Asia Markets

Asian stocks mostly up; China jittery; India shares hit record

Majority of Asian shares reaped gains on Friday, despite thin trading volumes before the closely-watched U.S. nonfarm payrolls report. Investors also reacted to news from China, as the world's second-largest economy formally saw its first domestic bond default.

U.S. stocks saw a mixed finish on Thursday on the back of economic data. Weekly jobless claims declined to 323,000, marking the lowest reading in three months, while new orders for American factory goods fell in January.

The blue-chip Dow gained 0.4 percent, the S&P 500 added 0.2 percent, while the Nasdaq fell 0.1 percent.

(Read more: Wall Street sets barlow for Friday's jobs report)

The spotlight now turns to the February nonfarm payrolls report due later Friday. Economists expect the U.S. economy created 150,000 new jobs compared with 113,000 in January, with the cold winter continuing to weigh on the labor market. U.S. consumer credit and trade data for the month of January are also due for release later.

Tokyo rises 1%

Japanese shares continued to outperform regional peers in its third winning session on Friday, touching a new five-week high of 15,312 earlier on the back of a weaker yen.

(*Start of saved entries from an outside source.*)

H 5.396 7.579 20.347
O 4.615 1.301 20.377
O 8.697 4.721 20.509
O 0.626 0.141 20.592
O 4.457 7.496 20.569
O 3.108 9.905 20.59
O 9.821 2.095 20.698
O 0.423 4.03 20.705
O 8.131 0.128 20.84
O 4.425 3.97 20.804
Hf 9.254 6.636 20.87
Hf 0.822 9.11 21.024
O 2.34 2.057 21.352
O 6.002 9.885 21.391
Hf 7.507 3.622 21.744
O 0.139 7.052 21.728
O 7.933 7.809 21.823
Hf 0.43 2.232 21.87
Hf 4.505 5.664 22.016
O 2.469 5.958 22.005
O 6.478 5.315 22.194
Hf 4.167 2.305 22.333
Hf 4.193 9.342 22.309
Hf 7.947 9.755 22.334
O 10.102 9.551 22.53
O 2.103 8.719 22.587
O 8.894 5.598 22.834
O 4.125 0.276 22.861
O 6.185 2.489 22.914
O 8.806 2.846 23.106
O 5.029 7.467 23.105
O 4.073 4.227 23.322
O 0.631 0.808 23.434
O 0.437 3.387 23.524
Hf 1.46 7.031 23.478
Hf 7.245 6.764 23.573
O 8.543 0.121 23.946
O 7.25 8.804 24.054
O 3.221 2.063 24.291
Hf 9.7 4.389 24.274
Hf 10.424 10.399 24.35
Hf 7.458 1.923 24.479
O 3.947 9.344 24.523
O 6.143 0.355 24.611
O 0.046 6.03 24.576
O 2.93 6.392 24.652
O 5.832 5.9 24.866
O 0.625 8.624 24.884
Hf 4.14 0.293 24.957
Hf 1.196 2.042 25.008
O 8.446 6.438 25.237
O 8.108 3.681 25.343
Hf 3.91 4.425 25.329
Hf 4.54 7.493 25.356
O 9.302 9.254 25.836
Hf 7.304 10.034 25.776
O 10.818 0.753 25.892
O 5.4 3.208 25.916
O 10.648 3.305 25.922
Hf 10.12 7.276 25.867
O 2.182 3.688 26.038
O 2.382 0.402 26.168
Zn 6.781 4.785 26.21

A reaction's end (Ga20H2Hf40In20O159Zn20, charge +2), relaxed in HSE06:
261
Lattice="11 0 0 0 11 0 0 0 26.3517" pbc="T T T"
O 7.874 1.044 0.056
O 5.972 8.443 0.071
In 1.64 9.347 0.239
O 4.263 5.788 0.437
O 5.149 0.117 0.487
O 3.356 8.322 0.686
Ga 0.852 4.316 0.755
O 10.324 5.572 0.824
In 9.506 2.138 0.936
Zn 5.223 2.052 1.044
O 0.136 7.981 1.102
Zn 6.96 7.523 1.545
O 7.616 9.763 1.501
O 7.159 5.43 1.661
In 4.806 9.58 1.825
In 9.666 9.564 1.887
O 0.713 10.31 1.861
In 1.869 1.045 1.97
O 0.759 2.851 2.037
O 1.797 5.388 1.987
Zn 7.248 0.579 2.083
O 3.637 2.155 2.236
Ga 8.968 5.504 2.222
In 3.587 6.625 2.265
O 8.761 7.449 2.299
O 6.612 2.415 2.397
Ga 0.606 6.791 2.449
O 9.238 0.833 2.648
O 9.212 3.655 2.644
O 5.333 7.756 2.756
O 3.182 10.446 2.848
Zn 2.925 3.776 2.932
Zn 6.165 4.228 2.859
O 1.934 7.837 3.119
O 5.84 10.84 3.405
O 4.484 4.899 3.452
O 10.43 5.926 3.607
Ga 1.598 9.621 3.587
Zn 4.227 0.927 3.739
In 0.083 3.866 3.818
Zn 8.115 2.47 3.878
O 10.282 9.291 3.933
O 1.197 0.602 4.115
O 7.646 5.974 4.529
In 9.092 7.593 4.515
In 10.171 0.37 4.611
O 1.976 4.041 4.61
In 5.786 7.18 4.721
O 3.671 6.853 4.918
Ga 6.821 10.371 4.861
O 7.267 8.641 4.977
O 6.755 3.261 5.084
O 8.157 0.665 5.241
O 10.194 2.637 5.202
O 3.727 1.686 5.426
O 2.038 9.427 5.438
In 3.627 4.858 5.556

The Japanese currency traded near 103 against the U.S. dollar on Friday, after Japan revealed plans to diversify the portfolio of its pension fund on late Thursday. This is the first time since late January that the yen broke above the 103 threshold.

(Read more: Japan pension fund may join Nikkei party at last)

Exporter stocks rallied on a weaker currency; Sony climbed 1 percent while Toyota Motor advanced 0.4 percent.

Fast Retailing saw a robust hike of 2 percent. The retailer has been in the limelight, on news that it began trading on the Hong Kong Stock Exchange and a possible acquiring of J Crew.

Shanghai flat

Mainland shares saw choppy trade on Friday, as the benchmark Shanghai Composite index remained jittery to the ongoing National People's Congress and various news throughout the day.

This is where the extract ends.